### Your objective
Give back each line of the material that contains the word "frequency".

### Listed entries

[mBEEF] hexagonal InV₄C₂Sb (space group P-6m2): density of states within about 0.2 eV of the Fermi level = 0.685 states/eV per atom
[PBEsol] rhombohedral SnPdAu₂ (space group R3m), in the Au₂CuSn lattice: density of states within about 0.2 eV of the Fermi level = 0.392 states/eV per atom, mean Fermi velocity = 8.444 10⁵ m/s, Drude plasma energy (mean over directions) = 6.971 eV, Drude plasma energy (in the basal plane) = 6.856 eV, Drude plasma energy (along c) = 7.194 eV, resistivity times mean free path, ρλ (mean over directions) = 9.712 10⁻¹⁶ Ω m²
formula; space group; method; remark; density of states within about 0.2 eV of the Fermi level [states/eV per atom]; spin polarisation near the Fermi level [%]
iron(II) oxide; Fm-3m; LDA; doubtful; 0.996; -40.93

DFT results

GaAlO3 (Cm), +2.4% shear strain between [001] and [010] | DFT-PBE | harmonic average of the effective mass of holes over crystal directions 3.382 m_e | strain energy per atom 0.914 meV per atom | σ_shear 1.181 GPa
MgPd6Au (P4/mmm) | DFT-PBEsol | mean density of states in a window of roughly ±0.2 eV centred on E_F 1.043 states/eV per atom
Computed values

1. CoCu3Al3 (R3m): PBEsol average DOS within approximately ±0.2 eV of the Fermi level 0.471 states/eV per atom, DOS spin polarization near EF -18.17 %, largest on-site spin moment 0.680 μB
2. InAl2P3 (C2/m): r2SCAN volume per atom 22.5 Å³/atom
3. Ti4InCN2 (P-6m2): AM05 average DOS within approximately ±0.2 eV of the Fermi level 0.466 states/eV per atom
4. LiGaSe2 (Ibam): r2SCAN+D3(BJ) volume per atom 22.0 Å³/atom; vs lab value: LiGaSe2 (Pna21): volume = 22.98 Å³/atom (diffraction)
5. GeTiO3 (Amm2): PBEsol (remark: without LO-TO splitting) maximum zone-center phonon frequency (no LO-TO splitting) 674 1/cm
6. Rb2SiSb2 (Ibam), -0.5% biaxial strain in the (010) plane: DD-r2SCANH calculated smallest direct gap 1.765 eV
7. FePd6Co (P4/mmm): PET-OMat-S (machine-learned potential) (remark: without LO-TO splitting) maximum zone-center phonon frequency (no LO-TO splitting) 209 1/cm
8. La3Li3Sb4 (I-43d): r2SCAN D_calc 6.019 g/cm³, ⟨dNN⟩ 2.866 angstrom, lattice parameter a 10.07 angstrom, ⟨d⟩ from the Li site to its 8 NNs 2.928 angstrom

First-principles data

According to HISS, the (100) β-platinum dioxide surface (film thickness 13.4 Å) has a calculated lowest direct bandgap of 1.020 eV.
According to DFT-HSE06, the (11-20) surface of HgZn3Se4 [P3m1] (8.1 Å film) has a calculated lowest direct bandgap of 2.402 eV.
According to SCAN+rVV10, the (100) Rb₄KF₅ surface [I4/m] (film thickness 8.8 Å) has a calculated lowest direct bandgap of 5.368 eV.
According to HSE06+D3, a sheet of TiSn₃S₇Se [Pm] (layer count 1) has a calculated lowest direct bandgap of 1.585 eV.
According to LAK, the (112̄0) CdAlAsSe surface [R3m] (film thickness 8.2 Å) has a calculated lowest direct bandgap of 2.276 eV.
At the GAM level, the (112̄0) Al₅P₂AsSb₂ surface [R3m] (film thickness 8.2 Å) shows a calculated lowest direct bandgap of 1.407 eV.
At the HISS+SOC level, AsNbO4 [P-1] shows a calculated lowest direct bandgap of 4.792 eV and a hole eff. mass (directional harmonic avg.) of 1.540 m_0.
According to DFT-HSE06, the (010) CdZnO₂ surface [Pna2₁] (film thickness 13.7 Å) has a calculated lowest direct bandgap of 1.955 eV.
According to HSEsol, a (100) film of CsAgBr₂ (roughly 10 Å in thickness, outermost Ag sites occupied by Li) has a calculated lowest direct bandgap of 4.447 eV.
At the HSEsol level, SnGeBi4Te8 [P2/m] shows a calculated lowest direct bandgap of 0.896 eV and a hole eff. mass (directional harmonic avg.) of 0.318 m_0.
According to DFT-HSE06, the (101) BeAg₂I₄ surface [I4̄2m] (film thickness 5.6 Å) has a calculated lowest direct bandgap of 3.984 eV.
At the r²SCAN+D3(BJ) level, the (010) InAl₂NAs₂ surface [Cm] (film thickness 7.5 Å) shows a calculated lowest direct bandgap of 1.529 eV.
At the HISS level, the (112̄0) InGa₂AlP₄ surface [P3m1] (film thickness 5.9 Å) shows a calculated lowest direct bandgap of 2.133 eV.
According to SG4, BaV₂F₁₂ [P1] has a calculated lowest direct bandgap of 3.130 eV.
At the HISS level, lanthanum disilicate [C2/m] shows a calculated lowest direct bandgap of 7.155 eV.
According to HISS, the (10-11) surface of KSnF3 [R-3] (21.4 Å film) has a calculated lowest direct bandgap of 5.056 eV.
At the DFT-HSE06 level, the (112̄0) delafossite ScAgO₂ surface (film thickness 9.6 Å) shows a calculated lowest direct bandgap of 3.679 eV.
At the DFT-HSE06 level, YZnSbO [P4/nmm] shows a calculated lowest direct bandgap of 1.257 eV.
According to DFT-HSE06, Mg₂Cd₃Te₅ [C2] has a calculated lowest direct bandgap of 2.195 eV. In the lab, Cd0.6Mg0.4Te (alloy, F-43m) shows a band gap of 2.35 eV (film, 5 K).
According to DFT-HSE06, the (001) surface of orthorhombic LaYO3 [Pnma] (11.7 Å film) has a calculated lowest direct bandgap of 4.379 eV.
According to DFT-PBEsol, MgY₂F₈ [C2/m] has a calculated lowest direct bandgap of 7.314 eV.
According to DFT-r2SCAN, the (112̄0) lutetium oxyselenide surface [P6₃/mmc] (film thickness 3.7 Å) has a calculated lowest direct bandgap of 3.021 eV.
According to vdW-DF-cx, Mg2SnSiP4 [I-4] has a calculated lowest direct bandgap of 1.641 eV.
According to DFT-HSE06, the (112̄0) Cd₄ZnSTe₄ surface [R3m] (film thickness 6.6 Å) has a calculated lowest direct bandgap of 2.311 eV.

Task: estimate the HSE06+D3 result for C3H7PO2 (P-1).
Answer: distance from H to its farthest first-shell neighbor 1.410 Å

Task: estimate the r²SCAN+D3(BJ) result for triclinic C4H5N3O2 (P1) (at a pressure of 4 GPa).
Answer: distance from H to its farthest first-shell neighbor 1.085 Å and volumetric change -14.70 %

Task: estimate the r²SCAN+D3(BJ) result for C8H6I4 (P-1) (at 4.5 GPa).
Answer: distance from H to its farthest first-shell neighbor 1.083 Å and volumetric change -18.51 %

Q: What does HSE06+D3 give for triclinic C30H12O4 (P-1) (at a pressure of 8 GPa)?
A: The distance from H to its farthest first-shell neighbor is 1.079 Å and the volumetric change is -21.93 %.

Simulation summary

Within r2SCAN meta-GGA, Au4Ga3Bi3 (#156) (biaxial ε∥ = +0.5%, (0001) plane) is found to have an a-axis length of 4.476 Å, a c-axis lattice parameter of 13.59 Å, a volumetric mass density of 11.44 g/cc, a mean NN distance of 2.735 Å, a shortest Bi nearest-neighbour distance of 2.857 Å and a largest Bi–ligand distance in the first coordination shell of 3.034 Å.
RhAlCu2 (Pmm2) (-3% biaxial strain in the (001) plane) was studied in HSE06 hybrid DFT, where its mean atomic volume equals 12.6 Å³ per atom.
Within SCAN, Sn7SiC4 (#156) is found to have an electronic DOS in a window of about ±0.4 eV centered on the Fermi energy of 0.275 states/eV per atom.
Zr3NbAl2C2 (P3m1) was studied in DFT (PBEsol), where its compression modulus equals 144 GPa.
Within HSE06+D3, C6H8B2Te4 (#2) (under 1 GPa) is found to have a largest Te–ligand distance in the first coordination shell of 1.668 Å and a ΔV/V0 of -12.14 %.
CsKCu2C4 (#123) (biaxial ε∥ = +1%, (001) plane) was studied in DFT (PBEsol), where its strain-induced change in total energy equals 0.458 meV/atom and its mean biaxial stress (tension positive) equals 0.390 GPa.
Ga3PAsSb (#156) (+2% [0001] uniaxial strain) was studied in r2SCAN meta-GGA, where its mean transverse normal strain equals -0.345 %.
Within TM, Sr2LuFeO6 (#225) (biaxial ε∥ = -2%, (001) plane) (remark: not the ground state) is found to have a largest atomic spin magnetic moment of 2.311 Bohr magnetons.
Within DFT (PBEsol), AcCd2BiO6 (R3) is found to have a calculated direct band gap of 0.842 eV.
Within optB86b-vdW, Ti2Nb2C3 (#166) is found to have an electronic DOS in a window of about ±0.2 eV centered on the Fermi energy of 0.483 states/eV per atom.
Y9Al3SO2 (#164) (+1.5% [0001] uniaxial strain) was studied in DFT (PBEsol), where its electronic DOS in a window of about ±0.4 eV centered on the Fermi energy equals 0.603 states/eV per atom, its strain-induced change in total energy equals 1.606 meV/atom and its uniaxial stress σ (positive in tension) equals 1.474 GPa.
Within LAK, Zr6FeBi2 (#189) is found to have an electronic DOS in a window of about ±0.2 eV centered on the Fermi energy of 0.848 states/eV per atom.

### Answer box
5. GeTiO3 (Amm2): PBEsol (remark: without LO-TO splitting) maximum zone-center phonon frequency (no LO-TO splitting) 674 1/cm
7. FePd6Co (P4/mmm): PET-OMat-S (machine-learned potential) (remark: without LO-TO splitting) maximum zone-center phonon frequency (no LO-TO splitting) 209 1/cm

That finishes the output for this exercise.